Aircraft like the Airbus 320 are not designed for gliding. Yet, Captain Sullenberger took the plane from high above the Bronx to the spot in the river where he ditched close to 48th Street in Manhattan, missing the George Washington Bridge by less than 900ft, and all without an ounce of thrust from the plane's crippled engines. He ruled out landing at La Guardia or Teterboro Airport in New Jersey or trying to find open space in New York City, and told his passengers to "brace for impact".
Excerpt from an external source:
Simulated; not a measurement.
{"formula": "Ni3MnCr2(PO4)6", "space_group": "R3", "property": "refractive index and optical absorption", "method": {"name": "r²SCAN+U by independent particles, moved to HSE06's gap, without excitons, local fields, phonons or spin–orbit coupling", "program": "dft", "known_error": "Our tests don't cover a spectrum that fails its checks."}, "notes": ["HSE06 can hold up moments and open a false gap in a compound that is really a metal, as many with one d electron or a mixed valence are.", "Coordinates of k are in the reciprocal axes of the conventional cell.", "The remaining notes are on the crystal's structure and ground state.", "In our tests on oxides, the gap in r²SCAN with a U missed measured ones by 0.5 eV on average, and was about as often too wide as too narrow.", "r²SCAN+U can choose the wrong magnetic order, or give one to a crystal that really has none."], "caution": "Some of these results are doubtful; see the notes after them.", "values": {"refractive_index_at_589_nm": null, "onset_of_direct_absorption_at_1_per_μm_eV": null}, "structure": {"cell": {"a": 8.467, "c": 19.877}, "sites": [["Ni", "3a", 0, 0, 0], ["Ni", "3a", 0, 0, 0.2193], ["Ni", "3a", 0, 0, 0.5037], ["Mn", "3a", 0, 0, 0.7179], ["Cr", "3a", 0, 0, 0.3622], ["Cr", "3a", 0, 0, 0.8598], ["P", "9b", 0.0008, 0.7024, 0.1084], ["P", "9b", 0.042, 0.3714, 0.2773], ["O", "9b", 0.0144, 0.1975, 0.6737], ["O", "9b", 0.0065, 0.8318, 0.4325], ["O", "9b", 0.0007, 0.797, 0.1723], ["O", "9b", 0.0126, 0.8411, 0.7855], ["O", "9b", 0.1326, 0.6709, 0.7123], ["O", "9b", 0.1658, 0.4482, 0.2169], ["O", "9b", 0.1579, 0.4919, 0.9602], ["O", "9b", 0.1708, 0.4747, 0.5941]], "relaxed_in": "r²SCAN+U (U = 2.4 eV on Ni, 1.7 eV on Mn and 1 eV on Cr)", "starting_structure": "a calculated one from the Alexandria database"}, "ground_state": {"method": "r²SCAN+U", "program": "dft", "energy_above_hull_meV_per_atom": 119, "magnetic_order": "ferrimagnetic", "kind_of_order_is_decided_in_this_method": false}, "notes_on_the_results": {"notes": ["The unshifted direct gap is under 0.15 eV. The dipoles grow as one over that gap, and a shift doesn't shrink them, so the absorption near the edge can be far too high. So none of the figures in these notes is given as a value.", "Optical spectrum by independent particles, in the DFT code with r²SCAN+U, without excitons, local fields, phonons or spin–orbit coupling. Every transition is moved up by 0.18 eV, which makes the least direct gap 0.25 eV, as in HSE06. That is also its band gap.", "The transition across r²SCAN+U's least direct gap, at a point near k = (0.23, 0.35, 1.09), is weak: its Kane energy 2|p|²/m is 0.03 eV, as a mean over polarisations (0.04 across c and 0.00 along c). No transition at that point up to 3.0 eV higher has a mean Kane energy of 1 eV. But absorption is strong just above that gap, from transitions at other k-points, so this one doesn't describe the edge, which is given no Kane energy.", "Averaged over polarisations, absorption reaches 1 per μm (10⁴ cm⁻¹) at 0.25 eV, which is 0.01 eV above the band gap of 0.25 eV, and 10 per μm at 0.29 eV. At 589 nm (2.10 eV) it is 5.2 per μm.", "Up to 7 eV, the mean ε₂, smoothed by 0.1 eV, has peaks of 17 at 0.3 eV, 2.1 at 2.4 eV and 2.0 at 5.2 eV.", "With the ions held, the mean permittivity is 18.00 in the static limit, for a long-wave index of 4.24 and a birefringence of 1.233. At 589 nm the mean refractive index is 1.93 (1.89 across c and 2.00 along c), with a birefringence of 0.107. That photon's energy lies above the direct gap, so the index there is the real part of a complex one, and can change fast with the wavelength. The mean index rises by 0.0422 from 656 to 486 nm, for an Abbe number of 22.0, which doesn't count, since the crystal absorbs at or near those wavelengths.", "Sunlight (AM1.5G) offers 69.0 mA/cm² above the band gap of 0.25 eV, of which a film 500 nm thick on a mirror, with no reflection at its front, absorbs 68.4. With only the radiative loss of a perfect absorber with that gap, the film's efficiency would be 3.0%.", "The shift exceeds the gap that it corrects, so the strength of the absorption near the edge is uncertain. In a magnet one shift for all transitions is crude, and those within an ion's own shell, which colour many such crystals, are missing.", "The remaining notes are on the crystal's structure and ground state.", "The magnetic order is undecided, since the lowest states are too close to rank with confidence."]}, "run_times": {"this_property": ["HSE06 single point with band energies, 3 runs (36 atoms, 3×3×3 k-mesh, spin-polarised): from 4.0 min (bands at 4 k-points) to 13 min (bands at 14 k-points) on 16 vCPUs (Intel Xeon), summing to 22 min.", "PBEsol+U single point, 6 runs (36 atoms, 9 k-points, spin-polarised): 28 to 54 s each on 4 vCPUs (Intel Xeon), summing to 4.1 min.", "PBEsol+U search for the lowest filling of the orbitals (36 atoms, 9 k-points, spin-polarised, light settings): 57 s on 4 vCPUs (Intel Xeon).", "r²SCAN+U single point with independent-particle optics (36 atoms, 6×6×6 k-mesh, 261 bands, k·p interpolation between the k-points, spin-polarised): 6.3 min on 16 vCPUs (Intel Xeon).", "r²SCAN+U single point with independent-particle optics (36 atoms, 6×6×6 k-mesh, 1 k-point for the optics, 71 empty bands, spin-polarised): 6.7 min on 16 vCPUs (Intel Xeon).", "Together these used 9.8 vCPU-hours."]}}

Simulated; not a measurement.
{"formula": "CdCr2Se4", "space_group": "Fd-3m", "property": "relaxed structure and ground state", "method": {"name": "r²SCAN+rVV10", "program": "dft", "in_general": "The crystal is relaxed with density functional theory in a plane-wave PAW code, using r²SCAN+rVV10, with spin. That is r²SCAN, a meta-GGA functional, with the nonlocal rVV10 term for dispersion forces. DFT starts from a learned potential's guess (PET-MAD or PET-OMat) where that lies near the starting structure, and from the starting structure too where the guess goes far. A few collinear magnetic orders are tried wherever a moment survives, and the relaxation keeps the starting symmetry unless such an order lowers it. All this is at 0 K, for perfectly ordered crystals, without zero-point energy, spin–orbit coupling or a Hubbard U."}, "structure": {"origin_choice": 2, "cell": {"a": 10.761}, "sites": [["Cd", "8a", 0.125, 0.125, 0.125], ["Cr", "16d", 0.5, 0.5, 0.5], ["Se", "32e", 0.2644, 0.2644, 0.2644]], "relaxed_in": "r²SCAN+rVV10", "starting_structure": "a measured one from the Crystallography Open Database", "before_relaxation": {"space_group": "Fd-3m", "origin_choice": 2, "cell": {"a": 10.74}, "sites": [["Cd", "8a", 0.125, 0.125, 0.125], ["Cr", "16d", 0.5, 0.5, 0.5], ["Se", "32e", 0.2644, 0.2644, 0.2644]]}}, "values": {"volume_Å3_per_atom": 22.25, "density_g_per_cm3": 5.68, "formation_energy_eV_per_atom": -0.829, "cohesive_energy_eV_per_atom": 3.63, "band_gap_eV": 0.9, "least_direct_gap_eV": 1.03, "magnetic_order": "ferromagnetic", "net_spin_moment_μB_per_formula_unit": 6.0, "largest_atomic_spin_moment_μB": 2.94}, "measured": ["Measured at an unlisted temperature: a = 10.740 Å (Raccah et al., Journal of Applied Physics, 1966; COD 9012053). The relaxed volume is 0.6% larger. In the measured cell, the relaxed fractional coordinates put every atom within 0.01 Å of its measured place."], "notes_on_the_results": {"notes": ["Relaxed CdCr₂Se₄: space group Fd-3m, 14 atoms in the primitive cell, 22.25 Å³ per atom, 5.68 g/cm³", "Neighbours: Cd has 4 Se at 2.60 Å [CdSe₄ tetrahedron]. Cr has 6 Se at 2.54 Å [CrSe₆ octahedron, angles 83 to 97°]. Se has 3 Cr at 2.54 Å and 1 Cd at 2.60 Å. The shortest Cr–Cr distance is 3.80 Å.", "Formation energy: −0.829 eV per atom, from hcp Cd (space group P6_3/mmc), antiferromagnetic bcc Cr (space group Im-3m) and trigonal Se (space group P3_121).", "Magnetism: ferromagnetic, with a net moment of 6.00 μB per formula unit (μ₀M = 0.449 T). The moments within atomic spheres, whose radii are about 0.4 of each atom's shortest bond and so grow with it, are Cr 2.94, Se −0.10 μB.", "This is the lowest state found from six collinear starts. On the structure relaxed from parallel spins, rougher runs with fewer k-points give the states these energies in meV per Cr, by the share of Cr–Cr pairs that are opposed: parallel, 0; 1/4 at 3.80 Å and half at 6.59 Å, +17.1; 1/3 at 3.80 Å and 2/3 at 6.59 Å, +22; 2/3 at 3.80 Å and 1/3 at 6.59 Å, +51. With each relaxed and with the full k-points, the best other state lies 16.8 meV per Cr higher. The list leaves out further states, from +59 up.", "Band gap (r²SCAN+rVV10): 0.90 eV, indirect, from Γ to a point near k = (0.86, 0, 0). Both edges belong to the majority spin. The least direct gap within one spin is 1.03 eV, at Γ. Here k is in the reciprocal axes of the conventional cell."]}, "run_times": {"this_calculation": ["r²SCAN+rVV10 single point, 6 runs (14 atoms): from 15 s (4×4×4 k-mesh, light settings) to 78 s (5×5×5 k-mesh, spin-polarised) on 4 vCPUs (Intel Xeon), summing to 5.0 min.", "r²SCAN+rVV10 single point, 4 runs (28 atoms, spin-polarised): from 29 s (32 k-points, light settings) to 45 s (64 k-points) on 16 vCPUs (Intel Xeon), summing to 2.4 min.", "r²SCAN+rVV10 relaxation, 2 runs (spin-polarised): 33 s (14 atoms, 4×4×4 k-mesh, 5 steps) and 7.7 min (28 atoms, 64 k-points, 4 steps) on 16 vCPUs (Intel Xeon).", "r²SCAN+rVV10 single point with band energies, 2 runs (14 atoms, 128 k-points, spin-polarised): 19 s (bands at 32 k-points) and 22 s (bands at 12 k-points) on 16 vCPUs (Intel Xeon).", "Together these used 3.4 vCPU-hours."]}}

In 50 years of jet aviation, no pilot has landed a fully-loaded aircraft on water without fatalities. This was the cockpit crew's greatest achievement. It meant extending the wings and tail slats and slowing the plane to as low a speed as possible – 115-140mph – without stalling. Two things were crucial: creating a cushion of air between the water and the plane and keeping the equipment perfectly level.
Dealing with the first real emergency of his career – he joined what was then USAir in 1980 after retiring from flying F-4s for the air force – Captain Sullenberger remembered something else from his Airbus training. He hit the ditch button, which closes the holes in the fuselage so water cannot get in. It was designed to keep the plane afloat, assuming it remained intact on impact.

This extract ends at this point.